Hoa Duong Piyaka (URBS 2001)
Hoa Duong Piyaka has worked in the field of international human rights and philanthropy. She has extensive experience in program management, grant making, and public policy in a variety of settings. She has held program officer positions focused on Southeast Asia at the Fund for Global Human Rights where in under three years she tripled the program grants portfolio and budget, including the launch of the organization’s Burma program, and at the Global Fund for Children, where she managed a nine-country grant making portfolio to support youth programs. She founded and chaired the Asia Pacific Funders Working Group, a collective of Asia-focused human rights institutional donors to strategically leverage resources to the region. Her thematic knowledge of forced migration, anti-trafficking, and refugee issues is grounded in policy advising and program management at the U.S. Office of Refugee Resettlement and the United Nations High Commissioner for Refugees in Kenya. Hoa earned her BA at Penn with a double major in Philosophy, Politics, Economics (PPE) and Urban Studies.
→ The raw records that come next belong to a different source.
Computed values

1. Bi4 Hf1 Pt4 Zr2 in I-42m, +3.38% shear strain between [100] and [001]: r2SCAN (remark: doubtful: two programs disagree under PBEsol) calculated direct gap Eg,dir 0.629 eV
2. WPtGe in Pnma: PET-OMat-S (machine-learned potential) wavenumber of the lowest-lying optical phonon at the Brillouin zone centre (negative if imaginary) 53.98 cm-1
3. CCl3F3Ge in C2/m, +2% uniaxial strain along [100]: r²SCAN+D3(BJ) strain energy 0.326 meV atom⁻¹, uniaxial stress (tension positive) 0.221 GPa
4. CaGd2Zn6 in P6/mmm: PBEsol calculated band gap Eg 0.00 eV
5. As2 Ni1 U1 in P4/nmm: LDA+SOC (remark: not the ground state) DOS within ~0.2 eV of EF 1.446 states/eV per atom, maximum site-projected spin moment 0.887 μ_B, largest single-atom μ_orb (magnitude) 1.586 μ_B
6. Al2 Ga6 S3 Se5 in P3m1, at 2 GPa: rev-vdW-DF2 calculated direct gap Eg,dir 1.241 eV
7. O8 Pb5 Sn3 in I4mm: LDA electron band mass 0.25 m_0
8. K5PdAgO2 in P4/mmm, +1% uniaxial strain along [001]: M06-2X (remark: doubtful) calculated direct gap Eg,dir 3.327 eV
9. La1 O2 Te1 Y1 in I4mm, -0.8% biaxial strain in the (001) plane: BLYP electron band mass 5.27 m_0
10. Ga1 Li1 Pd1 Zr1 in P-43m: r²SCAN+rVV10 DOS within ~0.4 eV of EF 0.258 states/eV per atom
11. Ca4 O8 Ru1 Ti1 in Cmmm: r2SCAN E_f -2.88 eV/atom
12. Se7 Sn5 in P-3m1, on the lattice of Sn5Te7: LDA DOS within ~0.4 eV of EF 0.439 states/eV per atom
13. Al2 Cl2 S1 Se1 in Pm: QSGW calculated band gap Eg 6.26 eV
14. SrCoAl2 in Cmcm: HSE06 DOS within ~0.2 eV of EF 0.422 states/eV per atom
15. Mo1 Zr7 in P4/mmm: r2SCAN V/N 22.2 Å³ per atom
16. TiNiSn in F-43m, on the lattice of ZrNiSn: r2SCAN Hill shear modulus 57.99 GPa, Hill Young's modulus EH 141.1 GPa, C11 162.6 GPa, C12 43.20 GPa, C44 56.88 GPa [measured: unstrained TiNiSn (half-Heusler, F-43m): shear modulus = 67.5 GPa (isotropic polycrystal, printed as c44, RUS), Young's modulus = 171.6 GPa (polycrystal, RUS)]
17. S8 Ta2 Ti1 V1 in P2/m: r²SCAN+D3(BJ) total magnetic moment per atom 0.16 μB/atom
18. PbHgZn2Te2Se2 in P1: HSE06 V/N 30.5 Å³ per atom
19. Bi2 Ni1 Ru1 Ti2 in I-42d, on the lattice of Ti2RuNiSb2: PBEsol+DMFT largest screened d-shell local moment in the paramagnetic phase 0.000 μ_B, maximum short-time (τ = 0) d-shell moment 1.611 μ_B
20. TaMoN2 in Pmm2, Pmm2 order with 33% unlike pairs: PET-OMAD-S (machine-learned potential) configurational energy relative to the ordered Pmm2 structure containing 17% unlike pairs -11.41 meV atom⁻¹
21. Ge2 H6 O2 S1 in Cmcm: r²SCAN+D3(BJ) electron band mass 0.78 m_0
22. Pd12 Sc3 Ti1 in P-3m1: SevenNet-0 (machine-learned potential) compression modulus 144 GPa
23. Co1 In1 Mn2 N1 in P4/mmm, -2% biaxial strain in the (001) plane: PET-OMat-S (machine-learned potential) V/N 11.4 Å³ per atom
24. MgCdC2N4 in R-3m, on the lattice of MgZnC2N4: evGW0@r²SCAN calculated direct gap Eg,dir 5.555 eV
25. Al2 Pd1 in Fm-3m: HSE06 E_f -0.72 eV/atom
26. TiPdGe in Pnma, at 20 GPa: SCAN DOS within ~0.4 eV of EF 0.343 states/eV per atom
27. C1 V2 in P-3m1, -1.2% uniaxial strain along [0001]: HSE06 DOS within ~0.2 eV of EF 0.317 states/eV per atom, mean Fermi speed 2.898 10⁵ m/s, strain energy 2.318 meV atom⁻¹, uniaxial stress (tension positive) -6.026 GPa
28. ordered Si2.5Sn1.5C in Cm, at 5 GPa: r2SCAN cell parameter a 13.38 Å, lattice parameter b 3.251 Å, unit-cell edge length c 9.833 Å, density ρ 4.850 g cm⁻³, mean nearest-neighbour distance 2.125 Å, d_min(Si–first shell) 1.810 Å
29. Ni3 P1 Sr4 in Pmm2, on the lattice of Sr4Pt3P: PET-OMat-S (machine-learned potential) Hill shear modulus 14.68 GPa, Hill Young's modulus EH 36.55 GPa, ν_VRH 0.245, longitudinal acoustic velocity (polycrystalline average) 3.204 km s⁻¹, transverse sound velocity vt of the polycrystalline aggregate 1.862 km s⁻¹, θD from elastic constants 204.2 K
30. As1 O4 Sc4 in I4/m: r2SCAN density ρ 4.337 g cm⁻³, mean nearest-neighbour distance 2.234 Å, cell parameter a 7.493 Å, unit-cell edge length c 4.347 Å, ⟨d⟩ from the O site to its 5 NNs 2.204 Å
31. Cr1 Cu3 in Pmmn, -2% biaxial strain in the (001) plane: PBEsol maximum distance from Cu to its first-shell neighbors 2.651 Å, strain perpendicular to the (001) plane 2.011 %
32. Au2 Ba4 P1 Sb1 in P2/m: PET-OMat-S+D3(BJ) (machine-learned potential) E_f -0.79 eV/atom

She has a Master’s of Public Policy degree from Harvard University’s John F. Kennedy School of Government. During her sophomore year at Penn, Hoa was elected Chair of the Asia Pacific Student Coalition, and partnered with students and staff to establish the Pan-Asian American Community House (PAACH) and the Asian Pacific American Women’s Leadership Initiative (APAWLI). She continues to support PAACH as a member of its Advisory Board. She currently lives with her family in Chiang Mai, Thailand.
Gina Dukes (URBS 2016)
Gina Dukes’ is graduating this year with a major in Urban Studies and a minor in Urban Education. Gina came to Penn with a passion for social justice and education and a record of activism and achievement in the arts through Philly Young Playwrights and Youth Poetry Movement. Her activities at Penn reflect these same passions. She has worked with the Netter Center for Community Partnerships designing and providing instruction to students and adults and working with a group of afterschool youth at Lea School. She is a member of Onyx Senior Honor Society and a dance instructor for Odunde 365 youth program. Her internships include Art Sanctuary, the Philadelphia Youth Commission, the Free Library of Philadelphia, and the Agatson Urban Nutrition Initiative. She studied abroad in her junior year through the Cities in the 21st Century program traveling to Brazil, India, and South Africa. At Penn, Gina co-founded SOUL (Students Organizing for Unity and Liberation), a student organization mobilizing against racial injustices and oppressive capitalist state sanctioned inequality. Through SOUL, Gina works to eradicate the marginalization of Black and Brown people through raising social and political consciousness, direct action organizing, political mobilization, and community building initiatives to create and sustain a movement for ending systemic complexes that oppress communities of color.